Boredom

The other day I was making dinner and, as is my routine, I was listening to All Things Considered on NPR while moving about the kitchen. A story about boredom came on. If you haven’t listened to it, the crux of it is that there is a lack of creativity because we are never bored anymore, thanks to our smart phones.

Studies suggest that we get our most original ideas when we stop the constant stimulation and let ourselves get bored….


Steven Johnson talks about how letting the disparate ideas that you read, hear, see, etc, come together in his book Where Great Ideas Come From.

But encouragement does not necessarily lead to creativity.

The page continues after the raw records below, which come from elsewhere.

{"compound": "ScIBr", "space_group": "P21/m", "system": "free-standing 2D crystal, 3L", "method": "r²SCAN+D3(BJ)", "cleavage energy [J/m²]": 0.23}
{"compound": "SiSSe", "space_group": "Cmmm", "system": "Sn_Si defect, 1/8 substitution", "method": "r²SCAN+D3(BJ)", "unit-cell edge length a [Å]": 8.504, "unit-cell edge length b [Å]": 10.11, "lattice parameter c [Å]": 3.552, "average distance from the impurity site to the 4 nearest atoms [Å]": 2.464, "volume change per atom [%]": 2.812}
{"compound": "GaCo6Fe5", "space_group": "Immm", "system": "(001) surface, film thickness 11.9 Å", "method": "SevenNet-l3i5 (machine-learned potential)", "surface energy per unit area [J/m²]": 2.28}
{"compound": "SnSi4", "space_group": "Imma", "method": "hybrid DFT (HSE06)", "computed widest band gap in the vicinity of the Fermi level [eV]": 0.572, "computed gap between the highest occupied and lowest unoccupied levels [eV]": 0.572}
{"compound": "LaMnSbO6", "space_group": "P312", "system": "(11-20) surface, 5.1 Å film", "method": "TASK", "ionization potential [eV]": 6.42}
{"compound": "TaMo2VS8", "space_group": "Pmm2", "method": "rVV10", "average DOS within approximately ±0.4 eV of the Fermi level [states/eV per atom]": 0.550}
{"compound": "Ca2ZrO4", "space_group": "Pbam", "method": "DFT (PBEsol)", "incompressibility [GPa]": 132}
{"compound": "Al2Hf6N", "space_group": "Fm-3m", "system": "C_i× defect, 36-atom supercell, referenced to the pure elements", "method": "hybrid DFT (HSE06)", "remark": "doubtful: it includes the strain energy of another functional's geometry", "E_f [eV]": -0.81}
{"compound": "Ag2PdY3", "space_group": "P4/mmm", "system": "Pt_Pd defect, 1/4 substitution", "method": "hybrid DFT (HSE06)", "average DOS within approximately ±0.4 eV of the Fermi level [states/eV per atom]": 0.589}
{"compound": "Ga4In2P5Sb", "space_group": "Cm", "system": "Vac_Ga× defect (site 4 of 4), 36-atom supercell, referenced to the pure elements", "method": "DFT (r2SCAN)", "remark": "doubtful: it includes the strain energy of another functional's geometry", "E_f [eV]": 4.28}
{"compound": "PtRh5Cr6", "space_group": "Immm", "method": "DFT (LDA)", "computed electronic band gap [eV]": 0.00}
{"compound": "AlNb14Ti", "space_group": "P4/mmm", "system": "Vac_Nb× defect (site 3 of 5), 32 atoms per supercell", "method": "MS1", "average DOS within approximately ±0.4 eV of the Fermi level [states/eV per atom]": 1.202}
{"compound": "tetragonal CdCu2GeSe4", "system": "Nb_Cd defect, 1/4 substitution", "method": "PBEsol+DMFT", "largest local d moment surviving at long times in the paramagnet [μB]": 0.593, "maximum short-time (τ = 0) d-shell moment [μB]": 1.767}
{"compound": "Pb2HfZrO6", "space_group": "R-3", "method": "hybrid DFT (HSE06)", "median energy of optical transitions [eV]": 7.839}
{"compound": "AsNbO4", "space_group": "P-1", "system": "Nb_As× defect, 36 atoms per supercell", "method": "rVV10", "total spin magnetic moment of the cell [μB]": 2, "largest atomic spin magnetic moment [μB]": 0.470}
{"compound": "Zn9ScMg2", "space_group": "C2/m", "system": "Vac_Mg× defect, 36-atom supercell, referenced to the pure elements", "method": "PET-OMat-S (machine-learned potential)", "E_f [eV]": 1.15}
{"compound": "Bi2FeF8", "space_group": "C2/m", "system": "(010) surface, film thickness 7.3 Å", "method": "hybrid DFT (HSE06)", "magnetic moment per atom [μB/atom]": 0.36}
{"compound": "Al5Co2", "space_group": "P63/mmc", "system": "Cu_Al defect (next to 6 Al and 6 Co), 1/20 substitution", "method": "hybrid DFT (HSE06)", "average DOS within approximately ±0.4 eV of the Fermi level [states/eV per atom]": 0.286}
{"compound": "SrBaNH", "space_group": "Cm", "method": "optB88-vdW", "remark": "doubtful: it includes the strain energy of another functional's geometry", "Ba2NH–Sr2NH mixing energy (P-3m1 endmembers as reference) [meV atom⁻¹]": 6.248}
{"compound": "La3Y2ScTe6", "space_group": "C2/m", "method": "DFT (r2SCAN)", "unit-cell edge length a [Å]": 19.47, "unit-cell edge length b [Å]": 4.411, "lattice parameter c [Å]": 8.957}
{"compound": "Sc5SeS5", "space_group": "C2/m", "system": "(100) surface, film thickness 10.9 Å", "method": "DFT (PBEsol)", "E_vac − E_F [eV]": 3.57}
{"compound": "Ti2ZrMoSe8", "space_group": "C2/m", "system": "sheet, 1 layer", "method": "rVV10", "average DOS within approximately ±0.2 eV of the Fermi level [states/eV per atom]": 0.418, "spin polarization around the Fermi energy [%]": 18.95, "largest atomic spin magnetic moment [μB]": 1.217}
{"compound": "K2HOCl", "space_group": "P21/m", "method": "DFT (r2SCAN)", "volume [Å^3/atom]": 21.0}
{"compound": "Al4RhTi7C4", "space_group": "Aem2", "system": "two solute atoms far from each other", "method": "DFT (LDA)", "average DOS within approximately ±0.4 eV of the Fermi level [states/eV per atom]": 0.580}
{"compound": "CuC2N3", "space_group": "Cmcm", "method": "DD-RSH-CAM", "computed widest band gap in the vicinity of the Fermi level [eV]": 4.600, "computed gap between the highest occupied and lowest unoccupied levels [eV]": 4.600}
{"compound": "SnCu4Ba2Sb3", "space_group": "P-4m2", "system": "Vac_Sb× defect (5-fold site), 30 atoms per supercell", "method": "BEEF-vdW", "average DOS within approximately ±0.4 eV of the Fermi level [states/eV per atom]": 0.380}
{"compound": "CrPd2Au6", "space_group": "C2/m", "method": "WC", "remark": "not the ground state", "average DOS within approximately ±0.2 eV of the Fermi level [states/eV per atom]": 0.447, "spin polarization around the Fermi energy [%]": 26.65, "largest atomic spin magnetic moment [μB]": 3.757}
{"compound": "Ga3Pt2Sc3", "space_group": "P-62m", "method": "MACE-MPA-0 (machine-learned potential)", "incompressibility [GPa]": 87}
{"compound": "alpha-WB", "space_group": "I41/amd", "system": "(100) surface, 7.8 Å film", "method": "DFT (PBEsol)", "surface energy per unit area [J/m²]": 4.02}
{"compound": "ScCdMgLiTe4", "space_group": "C2", "method": "WC", "remark": "doubtful: it includes the strain energy of another functional's geometry", "LiCd2ScTe4–LiMg2ScTe4 mixing energy (I-42m endmembers as reference) [meV atom⁻¹]": 0.778}
{"compound": "SnCu2Zr", "space_group": "P63/mmc", "system": "Vac_Sn× defect, 32 atoms per supercell", "method": "HISS", "average DOS within approximately ±0.4 eV of the Fermi level [states/eV per atom]": 0.219}
{"compound": "Zn4Cu4Hf", "space_group": "I4/mmm", "system": "(100) surface, film thickness 12.6 Å", "method": "vdW-DF2", "E_vac − E_F [eV]": 5.01}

Collisions do—the collisions that happen when different fields of expertise converge in some shared physical or intellectual space.

I wonder if, in order for the collisions to occur, do you need some space, some time, to allow it all to collide?


I spend a lot of time walking around my neighborhood. Most days, I go out at lunch and run errands, walking to the grocery store, the library, or wherever it is that I need to go. Over the past several years, I’ve left the house for these errands with my wallet, a key to the house, and a bag for my purchases (I’m a good Portlander after all)—nothing more.

The choice to leave the house with nothing digital was very deliberate in the beginning. But once I started leaving my house without a phone or iPad, I started to relish it. I take in the sights and sounds of my neighborhood and I let my mind wander. I may solve a problem that I was working on in code, or I may come up with an idea to write about. Truth be told, these walks have become where the vast majority of my writing ideas start.

So when I hear people, like one person in the story on NPR, scoff at the need for boredom, for space to just let your mind do its thing, I find it surprising. Because times of quiet is what keeps me sane, especially lately.